Needless to say, I am in eager anticipation to watching this cast, this creative team, tackle the Tectonic Theater Project’s creation, and, if it is done with a fraction of the skill as Our Town, it will be eminently memorable, and will carry with it vestiges of Wilder’s characters and the ethos of Grover’s Corners.


But more on that in two weeks.  In the meantime, Our Town is well worth a visit, maybe even more than one.


As a final digression, in  Michael Cristofer's 1977 Pulitzer Winner, The Shadow Box, a group of Hospice residents grapple with staying alive, even as they are dying.  The play concludes with the cast describing everything about life worth cherishing, with the last line a resounding "This Moment!"  Our Town embraced the same idea forty years earlier, and now, forty years later, Theatrical Outfit reminds us why it's an idea that never fades, that cannot be over-stated, that can even be broadened to include other towns (like Laramie WY) that define the “American Experience.”

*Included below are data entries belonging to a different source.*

{"compound": "rhombohedral EuOF", "method": "WC", "DOS within ~0.2 eV of EF [states/eV per atom]": 1.480, "spin polarisation in the vicinity of the Fermi level [%]": 100, "maximum local spin moment [Bohr magnetons]": 6.088}
{"compound": "GaPdBa", "space_group": "P63/mmc", "method": "rev-vdW-DF2", "elastic tensor component C33 [GPa]": 53.95, "elastic tensor component C44 [GPa]": 10.00, "VRH Poisson's ratio": 0.409}
{"compound": "SnGe3Se3Te", "space_group": "Amm2", "method": "BEEF-vdW", "mean atomic volume [Å³ per atom]": 26.9}
{"compound": "InHg2CuS4", "space_group": "Pmn21", "system": "Si substitutional on In, 1-in-4 replacement", "method": "optB86b-vdW", "calculated gap between the highest occupied and lowest unoccupied levels [eV]": 0.000}
{"compound": "VNi12Sb3", "space_group": "P4/mmm", "method": "GGA-PBEsol", "incompressibility [GPa]": 202}
{"compound": "Al2InAsSb2", "space_group": "P1", "system": "neutral missing Sb atom (next to 1 Al and 3 In), 48-atom cell, chemical potentials of the pure elements", "method": "GGA-PBEsol", "remark": "doubtful", "defect formation energy [eV]": 1.58}
{"compound": "AlB2-type ScB2", "system": "Ga substitutional on Sc, Ga doping level: 12.5%", "method": "SOGGA", "DOS within ~0.4 eV of EF [states/eV per atom]": 0.285}
{"compound": "PdTeSe", "space_group": "P21/m", "system": "(010) surface, 7.8 Å thin film", "method": "GGA-PBEsol", "γ_surf [J/m²]": 0.79}
{"compound": "ordered InP0.2As0.8", "space_group": "Imm2", "system": "(100) surface, 8.5 Å thin film", "method": "GGA-PBEsol", "electron affinity χ [eV]": 4.05}
{"compound": "ZnIrCrTi", "space_group": "F-43m", "system": "(110) surface, 6.4 Å thin film", "method": "GGA-PBEsol", "mean nearest-neighbour distance [Å]": 2.498, "film thickness (nucleus to nucleus) [Å]": 4.608, "closest atom–atom distance [Å]": 2.412}
{"compound": "A15 PdV3", "system": "Nb substitutional on Pd, 1-in-8 replacement", "method": "r²SCAN+SOC", "DOS within ~0.4 eV of EF [states/eV per atom]": 1.158}
{"compound": "Ga9Au10Zn2Sb9", "space_group": "P3", "system": "long dopant–dopant distance", "method": "r2SCAN meta-GGA", "remark": "doubtful: the reference from which the result counts may be unsound", "pair interaction energy (negative = attractive) [eV]": -0.195}
{"compound": "AuAg4", "space_group": "R-3m", "system": "(10-11) surface, 7.4 Å film", "method": "HSE12s", "calculated bandgap energy [eV]": 0.00}
{"compound": "GaCrTaC", "space_group": "P-6m2", "system": "Zr substitutional on Ta, 1-in-8 replacement", "method": "HSE06 hybrid DFT", "substitution energy E_sub [eV]": -0.35}
{"compound": "CdHg4Te5", "space_group": "I-4m2", "system": "(100) surface, 4.6 Å film", "method": "r2SCAN meta-GGA", "electron affinity χ [eV]": 3.69}
{"compound": "pyrite-type GeN2", "system": "Au substitutional on Ge, 1-in-8 replacement", "method": "r2SCAN meta-GGA", "lattice parameter a [Å]": 4.738, "average distance from the dopant site to its 6 nearest neighbors [Å]": 2.135, "relative variation of the volume per atom [%]": 3.564}
{"compound": "Sn3S4Te2", "space_group": "C2/m", "method": "rVV10", "DOS within ~0.4 eV of EF [states/eV per atom]": 0.233, "highest Gamma-point phonon wavenumber of the calculated cell [cm⁻¹]": 281.1}
{"compound": "TaKO3", "space_group": "R-3", "system": "(11-20) surface, 10.9 Å thin film", "method": "PET-OMAD-S+D3(BJ) (machine-learned potential)", "γ_surf [J/m²]": 0.88}
{"compound": "Sn2Pb3SeTe4", "space_group": "Imm2", "system": "(100) surface, 8.9 Å thin film", "method": "DFT-LDA", "calculated bandgap energy [eV]": 0.48}
{"compound": "Sc2LaO4", "space_group": "Fd-3m", "system": "neutral Sc-on-La antisite defect, 56 atoms/cell", "method": "r2SCAN meta-GGA", "mean radial displacement of the defect's first coordination shell (positive outward) [Å]": -0.233, "maximum displacement of a host atom from its unrelaxed position [Å]": 0.233}
{"compound": "Ga4In3CdZn4", "space_group": "I4mm", "method": "GGA-PBEsol", "mean atomic volume [Å³ per atom]": 18.9}
{"compound": "Heusler SnCo2Hf", "system": "Ni substitutional on Co, 1-in-16 replacement", "method": "MACE-MPA-0 (machine-learned potential)", "substitution energy E_sub [eV]": -0.16}
{"compound": "ZrICl", "space_group": "C2/m", "system": "nanosheet, number of layers: 2", "method": "r²SCAN+D3(BJ)", "calculated Eg (direct) [eV]": 0.748}
{"compound": "In4Ag6Sr", "space_group": "P3", "system": "Tl substitutional on In (11-fold site), 1-in-12 replacement", "method": "OFR2", "DOS within ~0.4 eV of EF [states/eV per atom]": 0.391}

Our Town  is an eighty-year old play that seems fresh, that sings to our hearts and minds, that is filled with moment after moment, character after character, that fades from memory only with reluctance.  I have never lived in a small town, nor fallen in love with the girl next door.  But now, I just may be envious of those who have, thanks to Theatrical Outfit and this outstanding ensemble of artists.